The Annual pack planning conference is the first step to keeping families involved year-round. Invite parents to the conference so they will be involved as the calendar is established. Make sure school calendars are referenced and avoid major holidays and possibly community events. Consider events being held by your chartered organization and see if Cub Scout activities can be held in conjunction with these activities. With parental inputs, schedule day camp or resident camp dates so families can plan vacations around these activities. Pack leaders should remember that “family understanding” is one of the purposes of Cub Scouting and should schedule pack and den events that support the family. When leaders work with families, there will be a greater chance for successful summertime participation, as well as supporting the “Involving Family and Home” method of Cub Scouting.
Consistency is the key to having a worthwhile year-round program. If den meeting days are changing week after week during the summer or pack meetings are moved here and there with no communication, families will lose faith in the program and they will not attend – and they may not be back in the fall. Plan the calendar, communicate the events, and provide meaningful fun, learning, and advancement opportunities for Cub Scouts and packs. By doing this, packs will find that their program will thrive and their pack numbers will grow as more families want to be involved because of the excellent year-round program being provided.
A well-planned calendar can also keep families informed as to what kind of advancement opportunities will be taking place during the meetings. Communication can keep individual Cub Scouts from falling behind. For example, the den might be visiting the local zoo during a month that the absent Cub Scout could visit another zoo with his family while away on vacation. It is important for families to understand that they can be helping their Cub Scout by being familiar with the adventures of each rank.

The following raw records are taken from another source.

Calculated properties

Crystal, Symmetry, System, Method, Remark, Result
low-density amorphous InGaZnO4 (4.75 g/cm³), -, "H atom (neighbours Zn at 1.77 Å (which has 3 O), In at 1.91 Å (4 O); nearest O at 2.80 and 2.83 Å) at an O vacancy holding one H (charge -1; as H on metal; the missing O was bonded to 1 In and 3 Zn; nearest metals Zn at 1.7 Å, In at 2.0 Å, Zn at 2.3 Å, Zn at 3.1 Å and Zn at 3.2 Å)", LAK on r²SCAN geometries, "such values missed their lab check, which had only other elements; a learned potential made the glass; it may ionize in a larger cell; metals trap two of the electrons, and in HSE06 such forms are almost never as stable as charge +1", ²H quadrupole coupling constant C_Q 0.047 MHz; asymmetry ηQ of the quadrupole coupling tensor 0.53
gas-phase dissociative ionization e⁻ + AlH3(NHMe2) → AlH3⁺ + HNMe2 + 2 e⁻, -, -, PBE0-D3(BJ)//ωB97X-D3(BJ), not checked against measurements, thermochemical threshold Eth(0 K) 11.59 eV
zinc-blende SiGe, F-43m, "interstitial Cu, an ordered alloy, charge 0, spin 1/2, about Td symmetry, nucleus: Ge with 4 Si at 2.40 Å, 4.81 Å from the atom with the most spin, mean of 4 alike", HSE06, probably depends on the cell's size; the isotropic part lacks core polarization, smallest-magnitude principal value of the ⁷³Ge hyperfine tensor -7.63 MHz; ⁷³Ge principal hyperfine coupling constant of intermediate magnitude -7.63 MHz; principal component of A(⁷³Ge) with the largest absolute value -7.94 MHz
HCl adsorbed on Ru(0001), -, -, optB88-vdW//rev-vdW-DF2, "the same calculation in rev-vdW-DF2 missed its lab check; some starts fell apart, so it may be short-lived", adsorption energy (negative values indicate binding) -0.37 eV
"W (110), bare", -, "reaction Mo(CO)6 → Mo(CO)5* + CO* at a full inhibitor layer of benzotriazole (bound by benzotriazole → C6H5N3*; 2.0 per nm²), less one molecule per cell,, 1.48 nm² cell, gas at 10 Pa", transition-state theory on optB88-vdW//r²SCAN+rVV10, not checked against measurements; an upper limit; with estimated vibrations, "base-10 logarithm of the reactive sticking coefficient, 250 °C 0.0"
amorphous In-Zn oxide (In:Zn = 1:2), -, "O atom (bonded to 3 In and 1 Zn; 2.69 Å from the defect) at an O vacancy (charge +2; the missing O was bonded to 3 In and 2 Zn; nearest metals Zn at 2.2 Å, In at 2.4 Å, In at 2.4 Å, Zn at 2.4 Å and In at 2.6 Å)", r2SCAN, "not checked against measurements; a learned potential made the glass; without the cell's charged background, about 0.2 eV higher per unit of positive charge; with the core hole its sign may differ", "O 1s binding energy shift without final-state effects, relative to the O average in the defect-free film 0.17 eV; initial-state O 1s core-level binding energy shift relative to the same atom in the defect-free structure 0.46 eV"
diamond cubic elemental silicon, Fd-3m, "H interstitial, in its lowest form at each charge", HSE06, -, "shift of the defect formation energy on -1.5% hydrostatic volume change, q = +1, Fermi level pinned at the valence band maximum 87 meV; shift of the defect formation energy on +1.5% hydrostatic volume change, q = +1, Fermi level pinned at the valence band maximum -84 meV; change in defect formation energy at -2% biaxial strain in the (001) plane, most favorable orientation, charge state +1, Fermi level at the VBM 237 meV; change in defect formation energy at +2% biaxial strain in the (001) plane, most favorable orientation, charge state +1, Fermi level at the VBM 24 meV; change in defect formation energy at -1% strain under uniaxial stress along [110] for charge state +1, most favorable orientation, Fermi level at the VBM 91 meV; change in defect formation energy at +1% strain under uniaxial stress along [110] for charge state +1, most favorable orientation, Fermi level at the VBM -11 meV"
5-layer WSe2 slab with the stacking sequence AbA-BcB-AbA-CaC-AbA, -, "sites lettered from the bottom, anions in capitals", r²SCAN+rVV10, not checked against measurements, Ev(Γ) vs. top-surface vacuum level -5.055 eV; wavefunction weight on layer 1 from the bottom at the valence band edge Ev 10 %; wavefunction weight on layer 2 from the bottom at the valence band edge Ev 40 %; wavefunction weight on layer 3 from the bottom at the valence band edge Ev 35 %; wavefunction weight on layer 4 from the bottom at the valence band edge Ev 13 %; wavefunction weight on layer 5 from the bottom at the valence band edge Ev 2 %
"Mo (110), bare", -, "reaction CH3S* → CH3* + S* at a full inhibitor layer of methanethiol (bound by MeSH → CH3S* + ½ H2; 7.8 per nm²), 1.54 nm² cell", transition-state theory on r²SCAN+rVV10, this method missed its lab check on layers' densities and losses, "activation energy of the forward reaction from the local Arrhenius slope at 250 °C 0.68 eV; log10 of the forward pre-exponential factor (in s⁻¹) at 250 °C 13.1; base-10 logarithm of the forward rate constant in s⁻¹ at 250 °C 6.5; log₁₀ of the forward reaction rate per surface site (s⁻¹) at 250 °C, back reaction ignored 6.5"
gaseous Zn(OH), -, name: hydroxozinc, ωB97X-D3(BJ), -, zero-point vibrational energy (ZPVE) 0.321 eV
"cubic rocksalt (B1) AlN doped with germanium on 12.5% of the cation sites, charge-balanced by vacancies on 4.17% of the cation sites", -, "stress-free, one quasi-random Al40Ge6N48 cell", HSE06 on r²SCAN+rVV10 geometries, the same calculation in r2SCAN+rVV10 missed its lab check, energy relative to the wurtzite phase 336.2 meV per formula unit
"Cu (111), bare", -, "reaction [C4H9S]* + HfCp(NMe2)3 → NMe2* + [C4H9S]Hf(C5H5)(NMe2)2* (HfCp(NMe2)3 = (cyclopentadienyl)tris(dimethylamido)hafnium) at a full inhibitor layer of diethyl sulfide (bound by Et2S → C4H9S* + ½ H2; 2.7 per nm²), 1.48 nm² cell, gas at 10 Pa", transition-state theory on r²SCAN+rVV10, "not checked against measurements; an unconfirmed saddle; the product can fall back, so it assumes a further step that takes 1 s; with estimated vibrations", "log10 of the site-normalized net reaction rate in s⁻¹ at 150 °C, with competing channels neglected -26.3; log10 of the site-normalized net reaction rate in s⁻¹ at 250 °C, with competing channels neglected -24.3; log10 of the site-normalized net reaction rate in s⁻¹ at 350 °C, with competing channels neglected -22.8"
aqueous-phase Ge–Ge cleavage reaction of GeH2F-GeH3 (a cluster model for Ge) with F⁻, -, "3 further explicit waters, etchant at 1 mol/L, direct path with no adduct", ωB97M-V/C-PCM//B3LYP-D4, this method missed its lab check; the change with temperature is unreliable; ωB97M-V's barriers for Ge and SiGe are far above those from measured etch rates, base-10 logarithm of the per-bond Eyring rate in s⁻¹ at 80 °C and an etchant concentration of 1 mol L⁻¹ -5.5
"TiO2 (anatase, 8 f.u.) with Ti partially replaced by 1 Be and 2 Sb", -, "lowest arrangement found, stress-free, space group P1, the ideal anatase cell's axes a ≤ b", r²SCAN+rVV10, this method missed its lab check, frequency of the a-polarised soft phonon 295 cm⁻¹; soft-mode frequency (E ∥ b) 125 cm⁻¹; soft-mode frequency along the c axis 267 cm⁻¹; ratio of the soft-mode dielectric strength to the ionic permittivity along a 0.22; relative contribution of the soft mode to the lattice dielectric constant along b 0.25; c-axis soft-mode contribution normalized to the c-axis ionic dielectric constant 0.11
wurtzite AlN doped with 4.17% B on the cation sites, -, "stress-free, one quasi-random Al46B2N48 cell, uniform polarization reversal through the layered hexagonal structure", r²SCAN+rVV10, this method missed its lab check; real films switch at far lower fields, "intrinsic coercive field from the maximum slope of the switching path, forward 33.3 MV/cm; intrinsic coercive field from the maximum slope of the switching path, backward 33.3 MV/cm"
"AlN(10-10), with one NH2 on each top Al and one H on each top N", -, "Cl atom (in AlClH2N; bonded to Al; accepting 2 H bonds from N) of the adsorbed product of the step N-AlMeCl* + NH3 → N-AlCl(NH2)* + CH4 (earlier: AlMe2Cl monomer binds at N-H and loses Me as CH4), coverage 1.08 per nm²", HSE06 ΔSCF on r²SCAN+rVV10 geometries, "its lab check passed, but had no case like this; the product may have lower forms", chlorine 2p3/2 ionisation energy referred to the adsorbate-free surface's vacuum level after calibration against a single measured line 203.34 eV
amorphous gallium zinc oxide (2:1 Ga:Zn) with one O replaced by F, -, "at an O site originally bonded to Ga at 1.82 Å, Ga at 1.84 Å, Zn at 1.95 Å", HSE06, a learned potential made the glass; not checked against measurements; one site in one model; includes a lasting rearrangement of the glass, (+/−) defect level below the bottom of the conduction band -0.36 eV
LiTaO3 (lithium metatantalate), R3c, "LiNbO3-type structure, in shear on (0001) along [2-1-10], other stresses relaxed", r2SCAN, -, shear stress (true) at 15.8% applied shear strain 9.35 GPa; shear stress (true) at 17.5% applied shear strain 8.67 GPa
Ti substituting for Al at the Σ5 (310)[001] symmetric tilt grain boundary in NiAl with the CsCl structure, -, "substituting on the most compressed Al site, one solute atom per 0.78 nm²", r2SCAN, not checked against measurements, E_seg vs. substitutional solute in bulk NiAl (E_seg < 0: segregation favored) -0.16 eV
SiN(CH3)2* + H* → HN(CH3)2* + Si* step on the Si-terminated (111) facet of CoSi2, -, -, optB88-vdW//rev-vdW-DF2, the same calculation in rev-vdW-DF2 missed its lab check, activation energy relative to the separately adsorbed reactants 1.05 eV
an isolated pair of neutral Cr and Tl atoms, -, "lowest electronic state found, head-on collision, by centre-of-mass energy", scalar-relativistic MP2, "not checked against measurements; lacks spin-orbit coupling, which matters here; less sure, as one determinant describes the pair poorly", minimum internuclear distance at a collision energy of 30 eV 1.452 Å
zinc-blende gallium monoarsenide, F-43m, "C interstitial, charge 0, spin 1, about Cs symmetry, nucleus: Ga with 4 As at 2.41 to 2.44 Å, 3.52 Å from the atom with the most spin, mean of 2 alike", HSE06, -, spin-up minus spin-down electron count in the atom's Voronoi cell 0.043 electrons; s-projected spin magnetization within the atom's PAW sphere 0.008 electrons; net p-electron spin within the atom's projector augmented-wave sphere 0.019 electrons; d-orbital spin population in the atom's PAW sphere 0.012 electrons
"EtSH adsorbed on hydroxylated α-Al2O3(0001), with 15.3 bridging OH per nm²", -, "coverage 0.73 per nm², intact", r²SCAN+rVV10, not checked against measurements, E_ads (negative for stable adsorption) -0.58 eV
amorphous SiO2 surface bearing 4.1 OH groups per nm², -, "MoO2Cl2 adsorbed on a full inhibitor layer of benzotriazole (bound by benzotriazole + OH* → C6H4N3* + H2O; 2.1 per nm²), 1.45 nm² cell", transition-state theory on r²SCAN+rVV10, not checked against measurements; one patch of a glass that a learned potential made; the slab has a lower form; with estimated vibrations, "Arrhenius Ea for molecular desorption at 400 °C 1.12 eV; log10(ν_des / s⁻¹) for desorption of the intact molecule at 400 °C 17.3; lg(k_des/s⁻¹), molecular desorption, T = 250 °C 6.5; lg(k_des/s⁻¹), molecular desorption, T = 400 °C 8.9; lg(k_des/s⁻¹), molecular desorption, T = 550 °C 10.4"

However, planning for summer does require flexibility. Pack leaders should consider what changes need to be made during school breaks to enable the greatest success. For example, during the school year, dens may have 2-3 hour-long meetings per month in addition to the monthly pack meeting, but in the summer, may find two or even one longer den meeting a month easier for more Cub Scouts to attend, especially if these meetings involve outdoor activities. Leaders may want to consider combining dens if two-deep leadership is difficult to maintain due to vacations and work schedules. Leaders may want to consider not meeting in a month a major pack activity will take place, such as Cub Scout camp or Cub Scout day camp.